- TASK DETAILS
For the listing below, return the line containing "Ti$_3$CdC (space group", the line containing "WRuN (space group", and all lines in between, exactly as written and nothing else.
****
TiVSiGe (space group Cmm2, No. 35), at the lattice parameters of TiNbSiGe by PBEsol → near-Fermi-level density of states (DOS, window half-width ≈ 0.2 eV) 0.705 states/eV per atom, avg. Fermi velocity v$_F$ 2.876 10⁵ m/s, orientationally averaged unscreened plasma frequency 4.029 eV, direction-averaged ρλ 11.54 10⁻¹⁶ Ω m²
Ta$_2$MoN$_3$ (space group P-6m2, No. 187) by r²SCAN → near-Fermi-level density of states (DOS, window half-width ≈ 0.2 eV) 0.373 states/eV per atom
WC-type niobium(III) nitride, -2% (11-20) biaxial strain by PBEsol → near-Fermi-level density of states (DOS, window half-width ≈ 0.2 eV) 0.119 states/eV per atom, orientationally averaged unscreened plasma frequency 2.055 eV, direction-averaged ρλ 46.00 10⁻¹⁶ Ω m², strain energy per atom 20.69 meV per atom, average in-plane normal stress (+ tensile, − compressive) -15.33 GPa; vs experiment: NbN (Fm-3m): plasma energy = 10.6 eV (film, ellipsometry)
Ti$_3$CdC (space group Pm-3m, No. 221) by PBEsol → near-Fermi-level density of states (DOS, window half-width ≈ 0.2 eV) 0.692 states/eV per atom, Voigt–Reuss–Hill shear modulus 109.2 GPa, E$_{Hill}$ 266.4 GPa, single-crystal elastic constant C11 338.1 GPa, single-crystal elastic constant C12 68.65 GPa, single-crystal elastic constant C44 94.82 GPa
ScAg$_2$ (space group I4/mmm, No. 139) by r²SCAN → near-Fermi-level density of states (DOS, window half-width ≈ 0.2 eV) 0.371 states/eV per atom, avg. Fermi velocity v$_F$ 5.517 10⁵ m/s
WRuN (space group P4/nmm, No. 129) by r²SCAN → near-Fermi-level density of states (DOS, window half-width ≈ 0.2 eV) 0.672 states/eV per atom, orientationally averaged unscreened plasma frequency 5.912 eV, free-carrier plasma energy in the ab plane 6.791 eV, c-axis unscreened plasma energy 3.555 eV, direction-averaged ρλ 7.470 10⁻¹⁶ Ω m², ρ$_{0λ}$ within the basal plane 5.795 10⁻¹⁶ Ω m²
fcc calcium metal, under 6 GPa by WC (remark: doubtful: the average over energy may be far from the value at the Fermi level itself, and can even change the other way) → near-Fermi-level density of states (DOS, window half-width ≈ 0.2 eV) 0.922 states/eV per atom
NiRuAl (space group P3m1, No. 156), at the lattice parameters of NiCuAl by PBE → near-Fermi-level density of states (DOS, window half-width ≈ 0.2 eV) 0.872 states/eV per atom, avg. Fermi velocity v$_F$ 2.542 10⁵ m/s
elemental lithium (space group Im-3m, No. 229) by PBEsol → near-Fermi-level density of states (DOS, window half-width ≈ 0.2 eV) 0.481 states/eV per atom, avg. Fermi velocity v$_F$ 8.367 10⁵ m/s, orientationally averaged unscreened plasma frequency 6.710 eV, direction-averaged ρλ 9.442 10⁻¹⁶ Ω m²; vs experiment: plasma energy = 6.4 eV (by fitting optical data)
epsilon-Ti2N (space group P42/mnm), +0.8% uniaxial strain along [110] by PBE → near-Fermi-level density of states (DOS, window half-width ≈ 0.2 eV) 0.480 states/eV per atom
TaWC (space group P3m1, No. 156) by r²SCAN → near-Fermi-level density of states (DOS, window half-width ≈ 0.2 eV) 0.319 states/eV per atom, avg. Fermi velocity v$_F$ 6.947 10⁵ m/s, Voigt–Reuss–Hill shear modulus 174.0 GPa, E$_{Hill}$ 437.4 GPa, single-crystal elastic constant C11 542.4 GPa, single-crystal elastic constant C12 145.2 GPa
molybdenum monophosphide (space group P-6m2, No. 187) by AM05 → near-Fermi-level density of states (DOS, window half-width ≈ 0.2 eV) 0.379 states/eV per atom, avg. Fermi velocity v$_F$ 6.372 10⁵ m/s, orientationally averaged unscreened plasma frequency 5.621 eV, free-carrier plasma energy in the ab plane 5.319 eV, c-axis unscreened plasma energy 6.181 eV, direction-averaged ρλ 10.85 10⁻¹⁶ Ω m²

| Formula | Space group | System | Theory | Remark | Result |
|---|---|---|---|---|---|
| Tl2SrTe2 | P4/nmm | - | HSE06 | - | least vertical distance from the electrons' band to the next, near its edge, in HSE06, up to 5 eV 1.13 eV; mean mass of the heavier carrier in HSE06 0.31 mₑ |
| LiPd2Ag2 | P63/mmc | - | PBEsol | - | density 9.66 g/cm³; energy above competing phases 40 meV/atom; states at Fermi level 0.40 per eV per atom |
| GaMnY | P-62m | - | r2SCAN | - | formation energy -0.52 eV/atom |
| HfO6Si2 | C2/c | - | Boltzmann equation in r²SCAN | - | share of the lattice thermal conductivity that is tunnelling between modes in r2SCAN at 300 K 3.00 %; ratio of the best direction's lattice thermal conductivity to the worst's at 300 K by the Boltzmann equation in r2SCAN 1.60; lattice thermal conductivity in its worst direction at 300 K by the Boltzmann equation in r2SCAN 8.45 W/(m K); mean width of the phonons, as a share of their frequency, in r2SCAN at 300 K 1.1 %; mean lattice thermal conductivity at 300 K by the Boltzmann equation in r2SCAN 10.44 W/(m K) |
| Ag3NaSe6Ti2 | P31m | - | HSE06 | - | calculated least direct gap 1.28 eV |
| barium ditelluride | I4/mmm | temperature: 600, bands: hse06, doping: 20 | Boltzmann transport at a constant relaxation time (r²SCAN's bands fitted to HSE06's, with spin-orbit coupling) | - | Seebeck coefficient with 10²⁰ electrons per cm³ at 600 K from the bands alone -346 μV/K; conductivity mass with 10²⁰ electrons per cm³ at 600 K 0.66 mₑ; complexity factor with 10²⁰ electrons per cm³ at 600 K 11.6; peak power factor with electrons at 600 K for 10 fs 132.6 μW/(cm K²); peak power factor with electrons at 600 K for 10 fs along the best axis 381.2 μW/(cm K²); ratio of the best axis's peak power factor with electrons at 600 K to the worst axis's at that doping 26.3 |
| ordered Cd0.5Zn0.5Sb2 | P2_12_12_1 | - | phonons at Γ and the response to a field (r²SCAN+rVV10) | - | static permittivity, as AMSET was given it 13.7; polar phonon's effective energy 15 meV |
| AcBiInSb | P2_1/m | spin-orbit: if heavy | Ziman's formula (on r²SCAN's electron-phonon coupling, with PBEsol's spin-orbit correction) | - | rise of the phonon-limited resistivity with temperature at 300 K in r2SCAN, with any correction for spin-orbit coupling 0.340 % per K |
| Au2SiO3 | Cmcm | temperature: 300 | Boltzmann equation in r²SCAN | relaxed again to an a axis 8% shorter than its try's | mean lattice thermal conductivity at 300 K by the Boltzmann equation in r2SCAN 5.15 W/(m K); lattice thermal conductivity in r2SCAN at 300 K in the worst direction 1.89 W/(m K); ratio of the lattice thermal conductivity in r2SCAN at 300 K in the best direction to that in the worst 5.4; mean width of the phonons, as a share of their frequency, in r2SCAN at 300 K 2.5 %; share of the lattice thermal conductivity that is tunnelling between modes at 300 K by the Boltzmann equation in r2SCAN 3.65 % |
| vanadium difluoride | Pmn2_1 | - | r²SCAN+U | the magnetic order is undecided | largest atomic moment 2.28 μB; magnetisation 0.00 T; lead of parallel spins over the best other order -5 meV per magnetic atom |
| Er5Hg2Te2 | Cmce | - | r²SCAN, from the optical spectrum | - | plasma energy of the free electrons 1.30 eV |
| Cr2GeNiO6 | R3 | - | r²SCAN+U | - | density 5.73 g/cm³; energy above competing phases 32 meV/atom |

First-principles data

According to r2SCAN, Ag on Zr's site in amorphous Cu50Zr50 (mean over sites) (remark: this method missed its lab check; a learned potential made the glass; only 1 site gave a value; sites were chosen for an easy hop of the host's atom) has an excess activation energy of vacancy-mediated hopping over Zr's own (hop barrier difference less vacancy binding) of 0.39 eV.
****
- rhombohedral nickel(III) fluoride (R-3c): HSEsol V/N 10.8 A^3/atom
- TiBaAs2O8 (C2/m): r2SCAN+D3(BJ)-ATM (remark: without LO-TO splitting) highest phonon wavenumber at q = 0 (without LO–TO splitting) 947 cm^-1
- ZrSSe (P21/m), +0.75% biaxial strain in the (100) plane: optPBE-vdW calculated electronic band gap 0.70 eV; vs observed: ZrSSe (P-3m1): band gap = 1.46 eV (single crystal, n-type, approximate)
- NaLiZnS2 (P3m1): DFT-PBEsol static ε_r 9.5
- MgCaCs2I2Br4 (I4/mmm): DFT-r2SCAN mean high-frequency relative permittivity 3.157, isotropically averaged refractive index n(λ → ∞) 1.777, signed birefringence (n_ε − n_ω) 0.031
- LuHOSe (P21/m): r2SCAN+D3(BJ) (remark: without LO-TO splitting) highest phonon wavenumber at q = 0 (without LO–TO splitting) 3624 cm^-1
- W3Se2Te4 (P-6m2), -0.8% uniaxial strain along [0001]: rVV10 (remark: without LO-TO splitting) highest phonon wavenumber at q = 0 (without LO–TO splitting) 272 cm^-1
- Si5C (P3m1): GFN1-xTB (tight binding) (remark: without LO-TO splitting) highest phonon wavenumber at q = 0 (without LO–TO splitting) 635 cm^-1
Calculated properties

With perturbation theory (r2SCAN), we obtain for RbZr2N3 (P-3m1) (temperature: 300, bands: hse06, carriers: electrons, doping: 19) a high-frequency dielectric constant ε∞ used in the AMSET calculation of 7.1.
****
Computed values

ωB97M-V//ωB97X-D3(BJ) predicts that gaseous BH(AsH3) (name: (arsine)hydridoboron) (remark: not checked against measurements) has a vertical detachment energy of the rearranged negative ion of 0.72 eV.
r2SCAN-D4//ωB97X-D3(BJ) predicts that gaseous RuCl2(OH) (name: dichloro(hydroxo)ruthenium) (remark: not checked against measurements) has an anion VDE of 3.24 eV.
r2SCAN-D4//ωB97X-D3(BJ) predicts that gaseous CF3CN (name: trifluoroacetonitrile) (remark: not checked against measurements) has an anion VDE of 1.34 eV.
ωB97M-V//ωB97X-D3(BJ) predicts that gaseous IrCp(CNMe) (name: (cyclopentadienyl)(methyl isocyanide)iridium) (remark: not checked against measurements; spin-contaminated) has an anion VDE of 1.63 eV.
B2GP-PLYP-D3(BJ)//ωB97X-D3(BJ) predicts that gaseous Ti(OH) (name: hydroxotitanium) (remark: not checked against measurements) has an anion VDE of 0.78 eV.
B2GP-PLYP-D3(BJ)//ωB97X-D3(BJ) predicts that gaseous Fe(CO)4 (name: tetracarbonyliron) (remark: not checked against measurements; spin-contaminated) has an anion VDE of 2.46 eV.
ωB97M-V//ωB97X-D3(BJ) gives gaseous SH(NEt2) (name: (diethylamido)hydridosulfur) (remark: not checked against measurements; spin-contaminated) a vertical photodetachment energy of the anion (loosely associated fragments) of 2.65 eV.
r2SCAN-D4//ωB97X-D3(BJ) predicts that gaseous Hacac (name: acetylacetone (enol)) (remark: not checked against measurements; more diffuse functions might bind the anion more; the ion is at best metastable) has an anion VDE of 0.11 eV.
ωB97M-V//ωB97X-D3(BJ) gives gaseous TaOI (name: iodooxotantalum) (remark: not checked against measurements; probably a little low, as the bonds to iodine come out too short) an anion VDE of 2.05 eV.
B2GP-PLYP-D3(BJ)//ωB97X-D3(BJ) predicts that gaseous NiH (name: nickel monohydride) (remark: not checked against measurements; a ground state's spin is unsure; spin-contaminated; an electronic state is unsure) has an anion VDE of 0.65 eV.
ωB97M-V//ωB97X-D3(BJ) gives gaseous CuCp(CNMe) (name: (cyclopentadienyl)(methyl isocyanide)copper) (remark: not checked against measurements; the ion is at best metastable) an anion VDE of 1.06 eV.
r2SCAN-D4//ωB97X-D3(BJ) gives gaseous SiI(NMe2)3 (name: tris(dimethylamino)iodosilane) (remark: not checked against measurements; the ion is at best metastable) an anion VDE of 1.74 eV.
****
- RESPONSE
Ti$_3$CdC (space group Pm-3m, No. 221) by PBEsol → near-Fermi-level density of states (DOS, window half-width ≈ 0.2 eV) 0.692 states/eV per atom, Voigt–Reuss–Hill shear modulus 109.2 GPa, E$_{Hill}$ 266.4 GPa, single-crystal elastic constant C11 338.1 GPa, single-crystal elastic constant C12 68.65 GPa, single-crystal elastic constant C44 94.82 GPa
ScAg$_2$ (space group I4/mmm, No. 139) by r²SCAN → near-Fermi-level density of states (DOS, window half-width ≈ 0.2 eV) 0.371 states/eV per atom, avg. Fermi velocity v$_F$ 5.517 10⁵ m/s
WRuN (space group P4/nmm, No. 129) by r²SCAN → near-Fermi-level density of states (DOS, window half-width ≈ 0.2 eV) 0.672 states/eV per atom, orientationally averaged unscreened plasma frequency 5.912 eV, free-carrier plasma energy in the ab plane 6.791 eV, c-axis unscreened plasma energy 3.555 eV, direction-averaged ρλ 7.470 10⁻¹⁶ Ω m², ρ$_{0λ}$ within the basal plane 5.795 10⁻¹⁶ Ω m²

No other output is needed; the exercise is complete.